Pursuing the sustainable aviation targets of the Advisory Council for Aviation Research and Innovation in Europe (ACARE) in Flightpath 2050 and, equivalently, the N+2 and N+3 goals by NASA, aircraft engine manufacturers are developing Ultra High Bypass Ratio (UHBR) turbofans, such as the PW1500G and the UltraFan, using technology demonstrators like in the Clean Sky 2 Joint Undertaking OU). By increasing the bypass ratio, a greater portion of the engine thrust and of its associated jet noise comes from the bypass stream which, with a fan operated near its design pressure ratio of 1.4 (reduced from 1.6 of earlier engines), still generates a cold under-expanded jet and unwanted shock-cell noise at cruise.
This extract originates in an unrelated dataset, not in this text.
7.71], [2.02, 8.23, 7.71], [4.27, 8.08, 7.96], [-1.33, 4.26, 7.96], [1.36, 10.09, 8.73], [-4.3, 6.28, 8.73], [-0.64, 6.22, 8.85], [3.59, 10.03, 8.85], [0.0, 8.55, 9.77], [-2.94, 4.73, 9.77], [-0.2, 3.83, 10.12], [3.14, 7.65, 10.13], [0.9, 13.8, 10.9], [2.05, 9.98, 10.9], [-1.59, 2.13, 11.03], [-1.35, 5.95, 11.03], [1.55, 11.91, 11.88], [1.39, 8.1, 11.88], [5.03, 7.88, 12.05], [-2.08, 4.06, 12.05], [0.16, 10.23, 12.79], [-3.1, 6.41, 12.79], [-0.16, 5.52, 13.26], [3.1, 9.34, 13.26], [0.85, 7.85, 14.04], [2.1, 11.67, 14.04], [-1.53, 3.79, 14.16], [-1.41, 7.61, 14.16], [-4.35, 5.96, 15.03], [1.41, 9.78, 15.03], [-0.85, 1.9, 15.15], [-2.1, 5.72, 15.15], [0.16, 11.87, 15.93], [2.78, 8.05, 15.93], [-0.16, 7.16, 16.4], [3.1, 10.98, 16.4], [0.85, 9.5, 17.18], [-3.79, 5.68, 17.18], [-1.53, 5.44, 17.3], [4.47, 9.25, 17.3], [-4.35, 7.6, 18.17], [1.41, 11.42, 18.17], [-0.85, 3.55, 18.29], [-2.1, 7.36, 18.29], [0.16, 13.51, 19.07], [2.78, 9.7, 19.07], [-0.16, 1.17, 19.54], [-2.78, 4.99, 19.54], [0.88, 11.16, 20.3], [-3.81, 7.33, 20.33], [-1.55, 7.11, 20.43], [-1.4, 3.29, 20.43], [1.58, 9.23, 21.26], [1.4, 13.07, 21.35], [-0.91, 5.23, 21.43], [3.82, 9.04, 21.41], [-5.7, 7.55, 22.28], [2.75, 11.32, 22.24], [-0.18, 2.92, 22.55], [-2.91, 6.63, 22.73], [0.83, 12.84, 23.68], [2.24, 8.92, 23.45], [4.43, 8.95, 23.57], [-1.49, 4.96, 23.58], [1.39, 10.76, 24.31], [-4.59, 7.27, 24.51], [-0.94, 6.86, 24.57], [-2.29, 3.16, 24.71], [0.31, 8.99, 24.86], [-2.91, 5.54, 25.61], [3.39, 5.07, 37.6], [-0.53, 11.4, 36.61], [-0.56, 8.99, 37.29], [-0.51, 11.14, 34.06], [-0.53, 8.77, 34.77], [1.44, 7.29, 34.07], [-0.76, 9.56, 30.62], [1.24, 8.09, 30.05], [-2.7, 5.81, 29.89], [1.23, 7.68, 27.58], [-0.8, 13.01, 28.26], [1.08, 11.58, 27.35], [1.43, 12.71, 37.6], [-2.49, 3.77, 36.61], [3.36, 8.99, 37.29], [-2.48, 3.51, 34.06], [3.39, 8.77, 34.77], [5.36, 7.29, 34.07], [3.23, 9.53, 30.74], [5.18, 8.1, 29.92], [1.09, 5.71, 30.88], [5.14, 7.74, 27.41], [-2.72, 5.6, 27.18], [-0.62, 4.05, 27.0], [-0.53, 5.07, 37.6], [1.43, 3.77, 36.61], [-4.48, 8.99, 37.29], [1.45, 3.51, 34.06], [-4.46, 8.77, 34.77], [-2.49, 7.29, 34.07], [1.28, 1.9, 30.61], [-2.69, 8.22, 29.53], [-0.71, 13.36, 30.75], [-2.52, 8.15, 26.96], [1.13, 5.31, 28.38], [-2.78, 11.54, 27.65]], "largest_force_eV_per_A": 0.061}, "notes_on_the_results": {"warnings": ["The joined cell has rearranged, moving an atom of Te in SiTe₂ by 2.0 Å, and another search could end elsewhere.", "Alone, the slab of SiTe₂ has rearranged, moving an atom of Si by 1.8 Å, much as in the joined cell. Its bare levels are that slab's, and the work is measured against it.", "In the joined cell, through much of the slab of SiTe₂, some distances between neighbours have changed by about 0.4 Å beyond any strain, so it may no longer have the structure that is named."]}, "run_times": ["structure search with the learned potential PET-MAD and D3 (180 atoms):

Modern mission-optimized engines require affordable numerical methods able to capture the essential flow physics for performing multi-point optimizations of the propulsion system, including predictions of thrust and jet noise. In this work, the authors apply Detached Eddy Simulations to a dual-stream nozzle representative of a UHBR configuration. The large-scales, whilst coarse-grained compared to LES, are shown by acoustic analogy be sufficient for providing physically sound broadband shock cell noise spectra.